Posted by Mridul Muralidharan <mr...@yahoo-inc.com>.
If each line from your file has to be processed by a different mapper - 
other than by writing a custom slicer, a very dirty hack would be to :
a) create N number of files with one line each.
b) Or, do something like :
input_lines = load 'my_s3_list_file' as (location_line:chararray);
grp_op = GROUP input_lines BY location_line PARALLEL $NUM_MAPPERS_REQUIRED;
actual_result = FOREACH grp_op GENERATE MY_S3_UDF(group);


The preferred way, as Dmitriy mentioned, would be to use a custom Slicer 
ofcourse !

Regards,
Mridul

prasenjit mukherjee wrote:
> I want to use Pig to paralelize processing on a number of  requests.
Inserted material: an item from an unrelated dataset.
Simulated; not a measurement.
{"material": "amorphous Hf₅₃Al₂₅Zr₂₂ oxide", "nominal_atomic_percent": {"Al": 8.7, "Hf": 18.43, "O": 65.22, "Zr": 7.65}, "how_its_cells_were_made": "The learned potential PET-MAD-S 1.6 cooled 6 melts of about 100 atoms (starting temperature 4200 to 4500 K) at 93 to 99 K/ps, with its pressure corrected to DFT's, to 45% of their starting temperature, and then to 300 K in a few ps. VASP, in r²SCAN+rVV10 without spin, then relaxed each glass's atoms and volume at 0 K. Springs kept the hot anions from pairing. So fast a quench leaves more disorder than a real glass has, and the composition may really crystallise or unmix.", "cell": "Number 4 of 6. One cell's values scatter about the glass's.", "atoms_in_the_cell": {"Al": 8, "Hf": 18, "O": 64, "Zr": 8}, "structure": {"method": "A learned potential's quench, last relaxed in r²SCAN+rVV10 by our DFT code.", "cubic_cell_side_angstrom": 10.612, "positions_angstrom": {"Al": [[8.3, 4.41, 5.63], [9.4, 2.77, 3.23], [2.23, 8.59, 8.6], [6.18, 1.58, 10.43], [4.65, 9.29, 10.43], [7.29, 9.53, 9.42], [5.22, 3.47, 1.8], [0.4, 7.77, 6.7]], "Hf": [[0.77, 4.42, 6.65], [0.98, 6.05, 9.61], [6.18, 2.36, 5.2], [2.26, 8.41, 1.38], [8.43, 4.57, 0.7], [0.88, 0.55, 7.08], [5.87, 6.66, 0.77], [8.22, 9.91, 5.73], [2.9, 1.45, 1.01], [0.67, 2.92, 9.71], [7.48, 10.59, 2.65], [3.53, 2.68, 7.0], [2.88, 8.34, 5.14], [7.42, 7.31, 3.59], [4.84, 10.36, 7.52], [0.3, 5.86, 3.57], [2.28, 2.64, 3.94], [5.25, 5.31, 4.43]], "O": [[9.67, 4.38, 2.44], [0.84, 9.27, 7.78], [0.26, 1.95, 3.88], [4.08, 7.79, 0.85], [1.46, 4.52, 0.29], [8.12, 5.43, 7.2], [5.58, 0.1, 9.6], [3.27, 10.15, 0.62], [0.88, 1.68, 0.82], [7.61, 3.05, 6.76], [5.48, 3.52, 3.58], [6.96, 3.63, 1.46], [9.37, 8.34, 6.45], [0.93, 6.89, 1.84], [9.05, 1.39, 2.1], [8.59, 9.53, 1.08], [9.42, 7.34, 3.18], [6.6, 8.88, 2.77], [3.91, 2.26, 5.08], [6.34, 0.92, 1.44], [5.67, 6.44, 2.85], [4.66, 5.01, 0.96], [2.33, 8.86, 3.29], [0.07, 1.04, 9.01], [2.91, 0.77, 7.57], [4.25, 9.52, 5.87], [8.09, 3.02, 4.39], [5.36, 1.63, 7.01], [9.35, 0.67, 6.76], [0.98, 7.17, 5.08], [1.28, 10.08, 5.37], [7.82, 6.61, 1.47], [2.33, 0.85, 2.92], [0.43, 9.63, 1.52], [9.31, 2.97, 10.32], [6.86, 9.64, 7.57], [2.63, 2.33, 9.74], [3.12, 6.17, 9.32], [1.64, 4.29, 8.53], [5.44, 4.24, 6.18], [3.87, 9.05, 8.83], [9.81, 6.09, 10.52], [4.74, 2.5, 0.32], [9.21, 10.05, 3.99], [6.2, 8.43, 10.36], [2.47, 7.61, 7.11], [8.42, 8.17, 9.08], [1.72, 4.55, 3.92], [1.39, 8.02, 10.05], [6.92, 5.38, 9.96], [0.3, 6.27, 7.69], [2.81, 4.61, 6.38], [6.91, 2.67, 9.2], [7.22, 5.57, 4.71], [3.35, 3.06, 2.22], [10.12, 3.31, 7.83], [6.85, 0.54, 4.64], [4.06, 6.72, 5.26], [9.96, 4.87, 5.24], [1.51, 2.45, 6.22], [4.44, 4.09, 8.42], [8.19, 0.47, 9.7], [5.78, 6.51, 7.74], [7.16, 8.17, 5.42]], "Zr": [[9.6, 7.73, 1.16], [3.41, 4.24, 10.2], [6.53, 4.43, 8.15], [0.62, 10.48, 3.51], [8.67, 1.96, 8.27], [7.71, 7.4, 7.41], [9.81, 0.53, 0.45], [3.87, 6.04, 7.37]]}}, "density": {"method": "The volume that VASP's r²SCAN+rVV10 gave after the learned potential's quench.", "known_error": "It was 4% from the measured density (root mean square) in 45 oxide glasses and dense films.", "g_per_cm3": 7.2}, "thermal_conductivity": {"method": "Calculated by the harmonic theory of Allen and Feldman, in r²SCAN+rVV10 without spin, by our plane-wave PAW DFT code. That relaxed the cell's atoms again at its volume, to 0.003 eV/Å, and found its force constants by perturbation theory, at 500 eV and Γ. They were interpolated to 4×4×4 wavevectors, with the long-ranged forces of the Born charges. A mode's diffusivity sums its couplings to the others by the heat flux, and we gave that sum's delta function a Gaussian's standard deviation of 1.2 meV, which is four spacings of the lower half of the modes. The modes have Bose–Einstein statistics, and the structure is frozen at every temperature. Anharmonicity, the long free paths of sound waves, any electrons' heat and a film's interfaces are left out.", "known_error": "It usually reads low, and it failed its check on films. For about 55 bulk oxide glasses at room temperature, it gave a median 0.8 of the measured value, and 0.65 to 1.1 for eight in ten. About a quarter of those were measured as diffusivities, which we multiplied by our own heat capacities. For 19 oxide and nitride films the median was 0.8 too, but that range was 0.5 to 1.6, and it predicted the changes between one laboratory's films no better than assuming none. In–Zn and In–Ga–Zn oxides read 0.45 to 0.75, and no oxide of Hf or Zr could be checked. Other temperatures are nearly unchecked, and the cold values can be much lower still, as Si₃N₄'s was at 100 K.", "at_300_k_w_per_m_k": 0.85, "along_x_y_and_z_at_300_k_w_per_m_k": [0.881, 0.835, 0.835], "by_temperature_w_per_m_k": {"100 K": 0.376, "150 K": 0.545, "200 K": 0.678, "250 K": 0.777, "300 K": 0.85, "400 K": 0.943, "500 K": 0.995, "600 K": 1.03}}, "dielectric_response": {"method": "Perturbation theory in r²SCAN+rVV10 by our DFT code, on a shifted 2×2×2 mesh, with the ions' part from the harmonic modes at Γ. One soft mode can dominate that part in a cell.", "known_error": "These weren't themselves checked against measurements. In 356 oxide cells both constants were a median 2% above those of a method in VASP, whose static constant erred by about 25% against measured oxides. That one was 1.6 to 1.8 times too high for five of nine films with much La or Zr, and only 0.4 to 0.6 of the four highest measured constants, those of Nb₂O₅, SrTa₂O₆, LaLuO₃ and a bismuth borate.", "electronic_dielectric_constant": 4.1, "static_dielectric_constant": 17.4, "mean_born_charges_e": {"Al": 3.14, "Hf": 4.94, "O": -2.39, "Zr": 4.89}}, "run_times": ["r²SCAN+rVV10 relaxation, perturbation theory with a field and Allen–Feldman sums in our DFT code (98 atoms): 694 s on 16 vCPUs (AMD EPYC)."]}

There
> are ~ 300 request which needs to be  processed. Each processing consist of
> following :
> 1. Fetch file from s3 to local
> 2. Do some preprocessing
> 3. Put it into hdfs
> 
> My input is a small file with 300 lines. The problem is that pig seems to be
> always creating a single mapper, because of which the load is not properly
> distributed. Any way I can enforce splitting of smaller input files as well
> ? Below is the pig output which tends to indicate that there is only 1
> mapper. Let me know if my understanding is wrong.
> 
> 2010-01-24 05:31:53,148 [main] INFO
> org.apache.pig.backend.hadoop.executionengine.mapReduceLayer.MultiQueryOptimizer
> - MR plan size before optimization: 1
> 2010-01-24 05:31:53,148 [main] INFO
> org.apache.pig.backend.hadoop.executionengine.mapReduceLayer.MultiQueryOptimizer
> - MR plan size after optimization: 1
> 2010-01-24 05:31:55,006 [main] INFO
> org.apache.pig.backend.hadoop.executionengine.mapReduceLayer.JobControlCompiler
> - Setting up single store job
> 
> Thanks
> -Prasen.